I was lucky enough to be at Sunday's playoff-clinching win by our beloved Ravens as they beat the Jacksonville Jaguars 27-7 to cap an unlikely turnaround from 5-11 last year - a performance that cost former head coach Brian Billick his job - to 11-5 this season. The Ravens advance to the Super Bowl elimination tournament against all preseason odds, expectations and forecasts. And this wasn't even close to being the biggest surprise of the National Football League in terms of unexpected success.
The Miami Dolphins won but a single game last year - coincidentally, against Baltimore - but rebounded to win the AFC East Division by beating the New York Jets on Sunday behind quarterback Chad Pennington, who, ironically, had been cut by the Jets to make room for Brett Favre. The Atlanta Falcons, a team in utter turmoil last season, torn apart by Michael Vick's imprisonment over a dog-fighting scandal, a coach who up and quit, and - like the Ravens - under a rookie head coach and with a rookie quarterback leading the way, also made it to the playoffs.
These were unanticipated successes, just as the failure of "America's Team," the Dallas Cowboys, to advance to the postseason was an unanticipated disappointment. The New England Patriots were just a few minutes into their first game of the season when quarterback Tom Brady, widely considered the best in the league, was severely injured while being sacked. The expert commentators wailed in unison how this doomed the Patriots' chances for a successful season. Yet behind untested quarterback Matt Cassel, the Pats still managed to win 11 games.
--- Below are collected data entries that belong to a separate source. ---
Te -7.707 4.562 7.613
Te -10.758 7.633 7.608
Te -4.618 7.63 7.62
Te -13.822 10.713 7.632
Te -7.686 10.693 7.615
Te -10.732 13.777 7.634
Zn -9.225 6.104 9.141
Zn -12.292 9.168 9.145
Zn -6.319 2.983 9.197
Zn -3.04 6.184 9.181
Zn -6.15 9.166 9.151
Zn -9.206 12.244 9.16
Pb -17.509 9.959 10.008
Te -10.748 4.559 10.658
Te -13.766 7.574 10.673
Te -7.689 7.621 10.681
Te -10.75 10.692 10.678
Te -4.623 10.696 10.682
Te -13.814 13.748 10.659
Te -7.685 13.789 10.678
Te -10.71 16.847 10.717
Zn -15.946 11.468 11.61
Zn -9.162 2.985 12.048
Zn -6.15 6.1 12.218
Zn -3.09 9.146 12.209
Zn -9.215 9.169 12.22
Zn -12.31 12.21 12.226
Zn -6.168 12.25 12.195
Zn -9.281 15.281 12.248
Te -10.745 7.63 13.749
Te -13.834 10.612 13.715
Te -7.68 10.698 13.744
Te -16.892 13.752 13.741
Te -13.806 16.81 13.741
Te -10.77 13.699 13.768
Zn -15.322 12.212 15.239
Zn -9.186 6.184 15.327
Zn -6.151 9.147 15.275
Zn -12.239 9.236 15.313
Zn -9.279 12.178 15.321
Zn -12.288 15.275 15.265
Te -13.781 13.695 16.784
Te -16.825 16.841 16.838
Te -10.683 10.608 16.867
Zn -12.227 12.174 18.274
Zn -15.295 15.279 18.273

Zn in place of one Te atom (PbTe26Zn27, charge -3, atomic moments summing to 0.5 μB), loosely relaxed in r2SCAN+rVV10:
54
Lattice="-9.1848 0 9.1848 0 9.1848 9.1848 -9.1848 9.1848 0" pbc="T T T"
Zn -9.177 11.934 2.796
Te -4.62 4.614 4.562
Te -7.702 7.613 4.572
Te -10.805 10.689 4.582
Zn -3.066 3.091 6.101
Zn -6.186 6.14 6.114
Zn -9.247 9.166 6.062
Te -7.656 4.554 7.632
Te -10.747 7.594 7.613
Te -4.604 7.637 7.633
Te -13.774 10.694 7.558
Te -7.701 10.694 7.619
Te -10.736 13.824 7.623
Zn -12.294 9.167 9.117
Zn -9.221 12.28 9.14
Zn -9.221 6.049 9.151
Zn -6.148 9.163 9.151
Zn -15.569 11.931 9.184
Zn -12.269 15.295 9.248
Pb -17.402 10.106 10.145
Te -13.858 13.673 10.62
Te -10.738 4.552 10.711
Te -13.781 7.613 10.665
Te -7.688 7.604 10.682
Te -10.74 10.695 10.665
Te -4.627 10.702 10.693
Te -7.689 13.819 10.673
Te -10.752 16.851 10.675
Zn -15.847 11.717 11.702
Zn -15.536 9.228 12.005
Zn -12.249 6.139 12.187
Zn -9.216 9.163 12.224
Zn -12.332 12.217 12.22
Zn -6.167 12.281 12.197
Zn -15.354 15.184 12.196
Zn -9.317 15.338 12.233
Zn -12.283 18.288 12.213
Te -13.802 10.616 13.746
Te -7.671 10.704 13.742
Te -16.928 13.675 13.693
Te -13.834 16.753 13.714
Te -10.731 7.636 13.767
Te -10.752 13.691 13.761
Zn -15.329 12.217 15.215
Zn -12.203 9.269 15.348
Zn -18.293 15.303 15.284
Zn -12.297 15.255 15.254
Zn -15.329 18.292 15.266
Zn -9.259 12.195 15.357
Te -13.79 13.69 16.798
Te -16.864 16.856 16.803
Te -10.632 10.622 16.923
Zn -15.31 15.338 18.239
Zn -12.197 12.194 18.293

Pb in place of one Te atom (Pb2Te26Zn26, charge -2), loosely relaxed in r2SCAN+rVV10:
54
Lattice="-9.1848 0 9.1848 0 9.1848 9.1848 -9.1848 9.1848 0" pbc="T T T"
Zn -9.174 11.992 2.856
Zn -6.09 3.208 3.091
Zn -3.128 0.135 3.235
Zn -9.169 6.134 3.225
Te -4.543 4.707 4.639
Te -7.626 7.696 4.643
Te -10.72 10.786 4.701
Zn -5.941 0.138 6.052
Zn -9.196 9.196 6.143
Zn -9.116 3.14 6.168
Zn -2.988 3.211 6.188
Zn -6.119 6.226 6.178
Te -13.653 10.782 7.643
Te -7.582 4.639 7.671
Te -10.698 7.621 7.662
Te -4.529 7.72 7.705
Te -7.651 10.751 7.672
Te -10.647 13.919 7.718
Pb -0.354 8.537 8.825
Zn -12.197 3.142 9.246
Zn -15.138 6.132 9.192
Zn -9.162 6.103 9.205
Zn -12.215 9.19 9.172
Zn -6.099 9.245 9.209
Zn -15.498 11.987 9.18
Zn -9.158 12.317 9.211
Zn -12.364 15.274 9.323
Pb -17.14 10.443 10.401
Te -13.715 7.69 10.739
Te -7.628 7.671 10.733
Te -10.691 10.748 10.719
Te -13.913 13.623 10.663
Te -7.632 13.892 10.73
Te -10.699 4.643 10.783
Te -4.583 10.786 10.768
Te -11.063 16.619 11.164
Zn -15.516 9.311 12.024
Zn -12.318 12.245 12.247
Zn -15.315 15.229 12.237
Zn -12.187 6.225 12.256
Zn -9.15 9.238 12.266
Te -16.891 13.628 13.641
Te -13.864 10.652 13.685
Te -10.661 7.722 13.84
Te -7.595 10.783 13.783
Te -10.717 13.694 13.808
Te -13.784 16.801 13.766
Zn -15.304 12.245 15.229
Zn -18.226 15.282 15.194
Zn -12.276 9.342 15.275
Zn -12.247 15.287 15.304
Te -16.386 16.627 16.493
Te -10.806 10.894 16.745
Te -13.742 13.692 16.829

Pb in place of one Te atom (Pb2Te26Zn26, charge -1, atomic moments summing to 0.6 μB), loosely relaxed in r2SCAN+rVV10:
54
Lattice="-9.1848 0 9.1848 0 9.1848 9.1848 -9.1848 9.1848 0" pbc="T T T"
Zn -6.274 9.2 2.933
Zn -6.102 3.183 3.074
Zn -3.127 0.141 3.21
Zn -9.173 6.109 3.202
Te -4.541 4.659 4.635
Te -10.662 10.795 4.621
Te -7.638 7.643 4.668
Zn -5.965 0.138 6.058
Zn -9.131 3.127 6.129
Zn -12.239 6.111 6.126
Zn -9.186 9.205 6.136
Zn -6.082 6.192 6.176
Si 2.339 10.53 8.917
Si -0.656 11.273 8.91
C 10.059 3.104 10.715
C 6.99 3.858 10.691
C 9.168 6.13 10.678
C 7.885 0.932 10.828
C 1.915 2.42 10.833
C 4.045 4.619 10.828
C 1.059 5.353 10.824
C 6.173 6.839 10.788
C 3.2 7.576 10.825
C 0.199 8.304 10.79
C 8.301 9.054 10.799
C 5.316 9.792 10.828
C 2.333 10.533 10.803
C -0.661 11.285 10.8
C 4.886 1.66 10.87
Si 8.734 4.368 11.112
Si 1.478 0.687 11.419
Si 5.775 5.104 11.404
Si -0.253 6.572 11.409
Si 7.886 7.311 11.401
Si 1.9 8.81 11.426
Si 10.018 9.554 11.405
Si 9.592 1.437 11.465
Si 6.61 2.175 11.463
Si 3.607 2.913 11.515
Si 0.609 3.633 11.469
Si 2.77 5.855 11.471
Si 4.907 8.07 11.478
Si 7.024 10.29 11.451
Si 4.027 11.008 11.488
C 8.75 4.345 12.835
C 1.486 0.686 13.272
C 5.826 5.089 13.281
C -0.277 6.543 13.309
C 7.909 7.279 13.295
C 1.882 8.804 13.294
C 10.024 9.568 13.271
C 7.028 10.289 13.337
C 9.593 1.462 13.437
C 6.628 2.185 13.393
C 0.573 3.634 13.416
C 2.793 5.868 13.376
C 4.928 8.061 13.419
C 4.027 10.988 13.405
C 3.593 2.932 13.478
Si 7.644 5.448 13.817
Si 8.362 2.889 13.899
Si 10.203 4.803 13.869
Si 1.427 7.085 13.915
Si 9.604 7.826 13.863
Si 0.624 10.055 13.897
Si 8.736 10.789 13.942
Si 6.174 0.437 13.98
Si 3.172 1.156 13.976
Si 0.235 1.883 14.008
Si 5.36 3.424 13.989
Si 4.565 6.305 13.953
Si 6.67 8.538 13.983
Si 3.558 9.224 14.041
Si 2.249 4.207 14.065
C 8.726 4.42 15.162
H 1.263 7.162 15.362
O 9.55 7.963 15.491
O 0.673 10.222 15.541
O 6.055 0.444 15.593
O 2.969 1.03 15.605
O 5.548 3.639 15.614
O 4.81 6.161 15.579
O 7.004 8.582 15.612
O 3.301 8.943 15.644
O 8.747 10.539 15.571
O 0.444 1.67 15.664
O 1.969 4.498 15.672
Si 8.503 9.03 16.148
Si 1.542 0.55 16.236
H 8.705 4.46 16.247
Si 5.197 4.912 16.564
H 10.418 1.741 17.103
Si 2.403 5.128 17.117
O 2.474 6.744 17.108
Si 3.092 8.25 17.117
Si 6.238 0.781 17.152
O 7.467 1.82 17.287
O 3.869 4.521 17.396
O 6.26 5.284 17.712
O 4.579 8.25 17.723
O 8.782 8.988 17.712
O 4.904 1.491 17.753
O 1.238 11.505 17.834
O 6.121 10.452 17.885
O 10.021 1.503 17.953
O 2.095 9.098 18.071
O 1.499 4.575 18.344
Si 8.623 2.165 18.367
O 8.779 3.785 18.479
Si 5.605 9.096 18.615
O 8.979 6.499 18.669
Si 8.413 7.999 18.934
Si 1.486 10.321 18.943
O 6.799 8.085 19.03
Si 4.56 2.231 19.161
O 2.987 2.586 19.295
Si 5.894 5.064 19.33
Si 8.747 5.086 19.447
O 5.455 3.515 19.457
O 0.068 10.021 19.645
Si 1.861 3.672 19.657
O 8.148 1.477 19.757
N 4.744 6.098 19.973
O 4.866 9.547 19.97
O 7.294 5.221 20.129
O 0.517 2.959 20.21
O 2.514 10.659 20.17
O 4.978 1.158 20.29
O 9.057 8.587 20.281
H 3.889 5.726 20.352
H 5.034 6.941 20.44
O 9.851 4.881 20.606
Si 4.068 10.759 20.661
Si 10.092 9.706 20.81
O 2.393 4.625 20.899
Si 8.654 1.177 21.257
Si -0.529 3.597 21.288
O 9.248 11.003 21.29
O 9.488 2.494 21.724
O 1.047 6.697 21.759
O -0.225 9.047 22.073
O 7.342 0.927 22.194
Si 1.615 5.238 22.194
O 4.522 10.652 22.216
O 0.377 4.212 22.512
Si 0.193 7.654 22.748
Si 5.62 11.518 23.052
O 9.961 6.814 23.194
O 2.515 5.502 23.516
O 5.216 1.562 23.822
O 1.142 7.927 24.041
O 8.825 4.472 24.093
O 4.125 3.706 24.218
O 9.765 2.039 24.307
O 5.077 5.997 24.3
O 3.939 8.191 24.256
O 6.684 8.246 24.269
O 2.394 10.127 24.325
O 8.713 10.379 24.322
O 6.162 10.656 24.298
O 0.002 11.244 24.32
O 2.617 1.599 24.359
Si 9.587 5.887 24.454
Si 3.68 5.178 24.596
Si 4.077 2.208 24.735
Si 5.323 7.519 24.806
Si 2.444 8.571 24.75
Si 7.319 9.675 24.82
Si 1.501 11.329 24.888
Si 9.634 11.632 24.87
Si 8.797 3.129 25.03
O 7.443 2.147 25.316
O -0.097 5.68 25.276
O 8.555 6.777 25.349

Relaxed structures from a DFT study of these cases:
- a layer of atomic H on the Si-terminated NiSi2(111) surface; 9.8 H atoms/nm²
- subsurface interstitial H under the Si-terminated NiSi2(111) surface
- inward diffusion of H at the Si-terminated NiSi2(111) surface
- outward diffusion of H at the Si-terminated NiSi2(111) surface
- the transition state for diffusion of H into the Si-terminated NiSi2(111) surface

They can include metastable forms, forms that only their symmetry keeps from distorting, and reference structures, such as a clean host or a free molecule. Many lattices were held, and may come from another functional. Learned potentials proposed many of the starting structures, and made any amorphous part.

A slab (5 H, 16 Ni and 32 Si atoms), relaxed in rev-vdW-DF2 with the first 16 atoms held:
53
Lattice="7.6835 0 0 -3.8417 6.6541 0 0 0 24.5" pbc="T T F"
Si 0 2.218 5.5
Si 3.842 2.218 5.5
Si -1.921 5.545 5.5
Si 1.921 5.545 5.5
Ni 1.921 1.109 6.284
Ni 5.763 1.109 6.284
Ni 0 4.436 6.284
Ni 3.842 4.436 6.284
Si 0 0 7.068
Si 3.842 0 7.068
Si -1.921 3.327 7.068
Si 1.921 3.327 7.068
Si 1.921 1.109 8.637
Si 5.763 1.109 8.637
Si 0 4.436 8.637
Si 3.842 4.436 8.637
Ni 0 0.006 9.449
Ni 3.842 0 9.414
Ni -1.919 3.323 9.416
Ni 1.919 3.323 9.416
Si 0 2.229 10.221
Si 3.842 2.218 10.177
Si -1.915 5.54 10.192
Si 1.915 5.54 10.192
Si 0 0.017 11.8
Si -1.918 3.327 11.774
Si 1.918 3.327 11.774
Si 0 6.653 11.769
Ni 3.841 2.218 12.509
Ni -1.912 5.54 12.527
Ni 1.912 5.54 12.527
Ni 0 2.253 12.594
Si 3.841 4.438 13.237
Si 1.926 1.106 13.261
Si 5.757 1.106 13.262
Si 0 4.461 13.369
Si 3.841 2.207 14.934
Si -1.935 5.544 14.94
Si 1.933 5.544 14.94
Si -0.001 2.236 15.032
Ni 1.93 1.086 15.513
Ni 5.751 1.086 15.513
Ni 3.841 4.423 15.484
Ni -0.001 4.485 15.686
Si 3.841 6.637 16.33
Si 1.963 3.292 16.372
Si 5.718 3.293 16.373
Si 3.84 0.081 16.474
H -0.001 4.999 17.139
H 3.841 6.618 17.834
H 3.84 0.392 17.949
H 1.993 3.271 17.876
H 5.689 3.27 17.876

A slab (5 H, 16 Ni and 32 Si atoms), relaxed in rev-vdW-DF2 with the first 16 atoms held:
53
Lattice="7.6835 0 0 -3.8417 6.6541 0 0 0 24.5" pbc="T T F"
Si 0 2.218 5.5
Si 3.842 2.218 5.5
Si -1.921 5.545 5.5
Si 1.921 5.545 5.5
Ni 1.921 1.109 6.284
Ni 5.763 1.109 6.284
Ni 0 4.436 6.284
Ni 3.842 4.436 6.284
Si 0 0 7.068
Si 3.842 0 7.068
Si -1.921 3.327 7.068
Si 1.921 3.327 7.068
Si 1.921 1.109 8.637
Si 5.763 1.109 8.637
Si 0 4.436 8.637
Si 3.842 4.436 8.637
Ni 3.843 0 9.45
Ni 7.682 0 9.415
Ni -1.921 3.326 9.415
Ni 1.921 3.328 9.415
Si 0 2.218 10.176
Si 3.841 2.227 10.201
Si -1.929 5.541 10.198
Si 1.929 5.54 10.205
Si 3.845 0 11.8
Si -1.922 3.328 11.77
Si 1.922 3.328 11.772
Si 3.841 6.653 11.771
Ni 0 2.218 12.51
Ni 3.842 2.238 12.549
Ni -1.935 5.537 12.54
Ni 1.94 5.535 12.558
Si 1.92 1.11 13.246
Si -0.001 4.434 13.249
Si 5.765 1.112 13.253
Si 3.847 4.437 13.367
Si -0.005 2.217 14.938
Si 3.838 2.216 14.97
Si -1.919 5.548 14.959
Si 1.923 5.542 14.984
Ni 1.915 1.109 15.494
Ni 5.758 1.111 15.502
Ni -0.006 4.434 15.497
Ni 3.853 4.434 15.691
Si -0.006 6.653 16.325
Si -0.003 0.053 16.388
Si -1.875 3.299 16.399
Si 1.874 3.301 16.381
H 3.942 4.398 17.189
H 3.831 0 17.828
H -0.009 0.159 17.888
H -1.753 3.226 17.896
H 1.797 3.259 17.882

A slab (5 H, 16 Ni and 32 Si atoms), relaxed in rev-vdW-DF2 with the first 16 atoms held:
53
Lattice="7.6835 0 0 -3.8417 6.6541 0 0 0 24.5" pbc="T T F"
Si 0 2.218 5.5
Si 3.842 2.218 5.5
Si -1.921 5.545 5.5
Si 1.921 5.545 5.5
Ni 1.921 1.109 6.284
Ni 5.763 1.109 6.284
Ni 0 4.436 6.284
Ni 3.842 4.436 6.284
Si 0 0 7.068
Si 3.842 0 7.068
Si -1.921 3.327 7.068
Si 1.921 3.327 7.068
Si 1.921 1.109 8.637
Si 5.763 1.109 8.637
Si 0 4.436 8.637
Si 3.842 4.436 8.637
Ni 0 0.005 9.415
Ni 3.842 0 9.402
Ni -1.913 3.321 9.441
Ni 1.913 3.321 9.441
Si 3.842 2.211 10.207
Si -1.92 5.551 10.188
Si 1.92 5.551 10.188
Si 0 2.21 10.251
Si 0 0.017 11.771
Si 3.842 0.002 11.752
Si -1.91 3.32 11.799
Si 1.91 3.32 11.799
Ni -1.923 5.563 12.512
Ni 1.923 5.563 12.512
Ni 3.842 2.201 12.55
Ni 0 2.203 12.663
Si 3.842 4.436 13.235
Si 0 4.46 13.296
Si 1.937 1.095 13.351
Si 5.746 1.095 13.351
Si 3.842 2.179 14.928
Si -1.94 5.522 14.885
Si 1.94 5.522 14.885
Si 0 2.211 15.093
Ni 3.842 4.394 15.481
Ni 0 4.484 15.568
Ni 1.955 1.075 15.672
Ni 5.728 1.075 15.672
Si -1.928 3.369 16.375
Si 1.928 3.368 16.375
Si 3.842 6.577 16.364
Si 0 6.545 16.457
H 2.603 0.685 17.182
H 5.08 0.685 17.182
H -1.891 3.31 17.877
H 1.89 3.31 17.877
H 3.842 6.618 17.867

A slab (5 H, 16 Ni and 32 Si atoms), relaxed in rev-vdW-DF2 with the first 16 atoms held:
53
Lattice="7.6835 0 0 -3.8417 6.6541 0 0 0 24.5" pbc="T T F"
Si 0 2.218 5.5
Si 3.842 2.218 5.5
Si -1.921 5.545 5.5
Si 1.921 5.545 5.5
Ni 1.921 1.109 6.284
Ni 5.763 1.109 6.284
Ni 0 4.436 6.284
Ni 3.842 4.436 6.284
Si 0 0 7.068
Si 3.842 0 7.068
Si -1.921 3.327 7.068
Si 1.921 3.327 7.068
Si 1.921 1.109 8.637
Si 5.763 1.109 8.637
Si 0 4.436 8.637
Si 3.842 4.436 8.637
Ni 1.921 3.33 9.423
Ni 5.763 3.324 9.42
Ni 0.006 6.651 9.426
Ni 3.836 6.651 9.426
Si -0.002 2.217 10.195
Si 3.844 2.217 10.194
Si -1.921 5.545 10.165
Si 1.921 5.542 10.211
Si 3.86 0.003 11.788
Si 7.665 0.004 11.788
Si -1.921 3.357 11.788
Si 1.921 3.374 11.777
Ni -0.018 2.238 12.531
Ni 3.86 2.237 12.531
Ni -1.921 5.585 12.456
Ni 1.921 5.539 12.573
Si 1.921 1.215 13.154
Si 5.763 1.097 13.275
Si -0.038 4.434 13.335
Si 3.879 4.434 13.335
H -1.922 6.463 14.172
Si 0.002 2.045 14.978
Si 3.839 2.045 14.978
Si 1.921 5.371 15.026
Si -1.921 5.221 15.435
Ni 1.921 0.874 15.462
Ni 5.762 0.943 15.521
Ni 0.036 4.221 15.601
Ni 3.806 4.222 15.6
Si 1.921 3.086 16.411
Si 0.048 6.493 16.419
Si 3.793 6.493 16.419
Si 5.763 3.03 16.531
H 1.921 2.946 17.911
H 0.019 6.604 17.919
H 3.822 6.604 17.919
H 5.763 3.029 18.036

A slab (5 H, 16 Ni and 32 Si atoms), relaxed in rev-vdW-DF2 with the first 16 atoms held:
53
Lattice="7.6835 0 0 -3.8417 6.6541 0 0 0 24.5" pbc="T T F"
Si 0 2.218 5.5
Si 3.842 2.218 5.5
Si -1.921 5.545 5.5
Si 1.921 5.545 5.5
Ni 1.921 1.109 6.284
Ni 5.763 1.109 6.284
Ni 0 4.436 6.284
Ni 3.842 4.436 6.284
Si 0 0 7.068
Si 3.842 0 7.068
Si -1.921 3.327 7.068
Si 1.921 3.327 7.068
Si 1.921 1.109 8.637
Si 5.763 1.109 8.637
Si 0 4.436 8.637
Si 3.842 4.436 8.637
Ni 0.002 0.001 9.403
Ni 3.84 0.001 9.403
Ni -1.921 3.327 9.435
Ni 1.921 3.325 9.403
Si -0.01 2.224 10.195
Si 3.852 2.224 10.195
Si -1.921 5.534 10.194
Si 1.921 5.545 10.17
Si 0 -0.001 11.759
Si 3.842 -0.001 11.759
Si 1.921 3.327 11.759
Si -1.921 3.327 12.135
Ni 0.06 2.183 12.505
Ni 3.782 2.183 12.505
Ni 1.921 5.545 12.492
Ni -1.921 5.614 12.505
Si 1.921 1.109 13.309
Si 5.763 1.099 13.273
Si 0.009 4.441 13.273
Si 3.833 4.441 13.273
H -1.921 3.326 13.792
Si 0.004 2.215 14.988
Si 3.837 2.214 14.988
Si -1.921 5.548 14.988
Si 1.921 5.544 14.971
Ni 5.762 1.095 15.517
Ni 0.012 4.442 15.517
Ni 3.83 4.442 15.517
Ni 1.92 1.108 15.563
Si -1.921 3.326 16.348
Si 1.92 3.333 16.395
Si 0.006 6.649 16.395
Si 3.835 6.649 16.395
H -1.92 3.327 17.856
H 1.922 3.351 17.901
H 0.024 6.639 17.901
H 3.821 6.639 17.901

A slab (5 H, 16 Ni and 32 Si atoms), relaxed in rev-vdW-DF2 with the first 16 atoms held:
53
Lattice="7.6835 0 0 -3.8417 6.6541 0 0 0 24.5" pbc="T T F"
Si 0 2.218 5.5
Si 3.842 2.218 5.5
Si -1.921 5.545 5.5
Si 1.921 5.545 5.5
Ni 1.921 1.109 6.284
Ni 5.763 1.109 6.284
Ni 0 4.436 6.284
Ni 3.842 4.436 6.284
Si 0 0 7.068
Si 3.842 0 7.068
Si -1.921 3.327 7.068
Si 1.921 3.327 7.068
Si 1.921 1.109 8.637
Si 5.763 1.109 8.637
Si 0 4.436 8.637
Si 3.842 4.436 8.637

Sn -3.665 -6.628 -13.663
O -0.509 -3.96 -13.522
O 4.907 -11.66 -13.065
O -3.625 -4.565 -13.081
O 2.523 -4.633 -12.969
O -1.838 -6.469 -12.679
O -1.086 -0.068 -12.255
O -4.929 -7.065 -12.201
O 1.26 -7.021 -12.142
Sn -1.839 -4.43 -12.08
Sn -2.932 -0.863 -12.099
Sn -0.601 -7.983 -12.009
Sn -7.88 -4.457 -12.016
O -4.648 -2.108 -11.876
O 1.429 -2.106 -11.926
O 3.732 -9.394 -11.771
O -1.778 -2.471 -11.314
O 0.563 -9.612 -11.217
Ca 3.28 -7.397 -11.105
O -6.229 -4.495 -10.751
O -0.233 -4.49 -10.813
O 3.574 -5.264 -10.504
Sn -5.942 -2.493 -10.361
Sn 0.164 -2.519 -10.414
O 5.41 -7.302 -10.261
Ca -4.608 -5.973 -10.283
O -2.713 -4.93 -10.288
Ca -0.769 0.977 -10.305
Sn 2.457 -9.986 -10.179
Ca 1.443 -5.614 -10.221
O -0.711 -7.286 -10.074
O -3.101 -0.322 -10.109
O 3.055 -0.287 -10.115
O 2.134 -8.074 -9.326
O -4.129 -7.933 -9.17
O 1.559 -3.318 -9.188
O -0.321 -1.014 -9.207
O -6.522 -0.907 -9.23
Sn -1.289 -5.632 -9.085
Sn 5.022 -5.601 -9.096
Ca -2.595 -2.338 -9.079
Ca -0.269 -9.319 -8.953
Sn -3.56 1.324 -9.043
O -4.634 -3.05 -8.94
Ca 3.475 -2.229 -8.94
O 5.184 -3.661 -8.537
O -1.037 -3.794 -8.253
O 0.754 -5.789 -8.09
O -1.633 1.223 -8.035
O 3.728 -6.165 -7.604
O -2.467 -6.18 -7.489
O -4.74 0.836 -7.427
Sn 1.958 -7.38 -7.347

What this brief excursion into the hazards of predicting the performance of football teams leads me to is this: Prediction is a fool's game. Too many random things take place to enable anyone to tell us what's going to happen in the future, whether in sports or in anything else. These random things have been labeled "Black Swans" by author Nassim Nicholas Taleb, because it was assumed (error of confirmation) that all swans were white until the discovery of Australia and its swans, which are black.
As humans, we are compelled to predict the future, but we are provably unable to do so when it comes to truly important, world-changing events. Mr. Taleb asked people to name three recently implemented technologies that most affected our world. Most would select the computer, the Internet and the laser. All of these things were, as he points out, "unplanned, unpredicted and unappreciated upon their discovery."
If you've granted me the point about the inherent unpredictability of sports-team performance in a given season, let's take this into a more important area: the current economic meltdown. Some people - Bill Bonner, Jim Grant, Nouriel Roubini and a handful of others - were warning for some time about the dangers inherent in the creation of ever more debt and how this would lead to disaster. But most "experts" dismissed these "perma-bears" as killjoys who didn't understand the workings of the modern economy. Once again, we had entered a New Era, in this case one in which the values of residential real estate would continue ever upward and there would be no need to worry about derivatives of real things being priced at a multiple of the real things themselves.
We all now know this was massive self-delusion, the kind to which we succumb, just as did the peoples of earlier times. Strangely, one of the many sobering things about the current emergency is the lack of predictions about how this will turn out, or what will eventually right the ship. The "experts" in economics have apparently come to grips with the fact that they do not know what they do not know. Who could ever have predicted that?